Roberts spent many years as a successful script doctor–he worked on “Road to Perdition,” among other films as well as writing thirteen scripts for hire for studios (though not have been made until now)–but he kept this one back for his own direction, polishing in between other projects. “There was no evidence that I’d ever be able to do it,” he said, “but I figured if the time came, it was the one to go out with [as a director]. Looking back on it, it was actually a harder film to do first; it would have been really easy to blow this one, because it’s so fragile–it’s a small little story, an inward story, which is the most difficult to tell.” But he was fortunate in the fact that Walken, Lucas and Caine signed on. “These guys were our first choices, truly our first choices,” he said. “The agency that represents all three of them–ICM–now represents me. They got behind the movie in a big way, really made this film happen.” Roberts explained the stars’ interest: “My father passed away about a year and a half ago, and that’s when I sat down and wrote another draft. At that point the script became funnier and clearer and more moving and more honest. And those are the things that actors look for. There are not a lot of roles out there where actors get to play real people. Comedy is usually pushed so far to the side that they have to behave like cartoons, and drama is usually pushed so far into the sentimental realm that it’s kind of embarrassing. They believed that I had no interest in making a sentimental movie. I wanted to make a deeply, deeply emotional movie that felt honest–especially in the way that men’s emotions are expressed, which is, for better or worse, restrained. And I wanted to practice great restraint through the film, and they wanted to do that. So keeping them in that zone where the comedy was real and the drama was real was basically the best bait I had. And I did it. I wasn’t tricking them. And they were helpful; they wanted to do that, too.”
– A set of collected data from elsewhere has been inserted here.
Computed values

When Sr₆TaS₈ (Fm-3m) is calculated with SOGGA, the DOS within ~0.4 eV of E_F is 0.411 states/eV per atom. When Y₂Ru₂O₇ (Fd-3m) (-2% biaxial strain parallel to (001)) is calculated with DFT (PBEsol), the DOS within ~0.4 eV of E_F is 0.686 states/eV per atom, the electron spin polarization in an energy window around E_F is -12.16 % and the largest local spin magnetic moment μ_spin is 0.268 μB. When unstrained Y2Ru2O7 (cubic pyrochlore, Fd-3m) is measured, the ordered moment is 1.36 μB (for Ru, neutron powder diffraction). When ZrNb₂Si₂C₅ (P3m1) (P3m1-ordered, unlike-pair fraction 40%) is calculated with DFT (PBEsol), the DOS within ~0.4 eV of E_F is 0.311 states/eV per atom and the energy difference ΔE with respect to the P3m1 arrangement having 20% dissimilar-atom pairs is 52.61 meV per atom. We ran DFT (PBEsol) on Cu₃AsS₄ (Pc) and found that its DOS within ~0.4 eV of E_F is 0.590 states/eV per atom and its ΔE vs. Pmn21 order is 59.11 meV per atom.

Calculated properties

Ge$_{3}$Si$_{3}$N$_{8}$ (R3) by GGA-PBE → electron band mass 0.35 m_e
LaKO$_{2}$ (R$\bar{3}$m) by PBEsol+D3(BJ) → electron band mass 0.79 m_e
Ti$_{3}$HfO$_{8}$ (C222), at 8 GPa by GFN1-xTB (tight binding) (remark: doubtful) → electron band mass 1.03 m_e
HgMgSeTe (R3m) by GGA-PBE (remark: doubtful: the gap is so narrow that the bands may be inverted) → electron band mass 0.04 m_e
β-AlCuO$_{2}$, (010) biaxial strain, ε = +2% by WC → electron band mass 0.61 m_e
Zn2As2O7 (C2/m), +2.4% biaxial strain in the (010) plane by PBE+D3(BJ) → electron band mass 0.26 m_e
In$_{2}$ClI (Amm2), (001) biaxial strain, ε = +2.4% by DFT-LDA (remark: doubtful: the k-points may have missed a band edge, or a crossing of bands) → electron band mass 0.31 m_e
SnCaSe$_{2}$ (R$\bar{3}$m), (11$\bar{2}$0) biaxial strain, ε = +2.25% by GGA-PBE → electron band mass 0.20 m_e
Mg4Zn4S5Se3 (R3m) by GGA-PBE → electron band mass 0.18 m_e
AlYO$_{3}$ (R32), uniaxially strained by -1.2% along [1$\bar{1}$00] by WC → electron band mass 0.48 m_e
Y$_{2}$O$_{2}$Te (I4/mmm), (001) biaxial strain, ε = -1% by r²SCAN → electron band mass 1.78 m_e
HgZn3S4 (P3m1), +1.5% biaxial strain in the (0001) plane by PW91 → electron band mass 0.12 m_e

That’s why Roberts was perplexed by the reaction to the movie among some critics on the two coasts. “We’ve taken a lot of hits from [critics] who are calling this movie sentimental,” he noted. “And it drives me berserk. This is not a sentimental movie. It’s an emotional movie. It was not easy to do that. The material could easily have lent itself to a kind of maudlin [approach]…and we didn’t do it. So it disturbs me that some people aren’t able to recognize emotion as distinct from sentiment….I love the courage of telling a story of compassion in this day and age. It is shocking how edgy a story of compassion actually is, especially in the independent film community. Compassion is not a theme that is held dear in that community, and I’m extraordinarily proud that I did it and I did it honestly, and the actors told that story with great integrity and honesty….The whole point is that folks break, and sometimes they’re worth looking at as broken vessels. And sometimes they even want to heal themselves before they go….Some [critics] are knocking the theme of this film as a contrivance, and they’re literally calling compassion in this particular regard a Hollywood contrivance. They’re actually speaking a world-view that’s not mine, because I actually believe that compassion is not only possible–it’s not easy, but it’s the best we can do as humans, and I think it’s demonstrated day in and day out by thousands of people. So to refer to something that’s what we can do in our heart as a myth, I think says more about those people than [the film].”

Jordan Roberts’ “Around the Bend” is a Warner Independent Pictures release.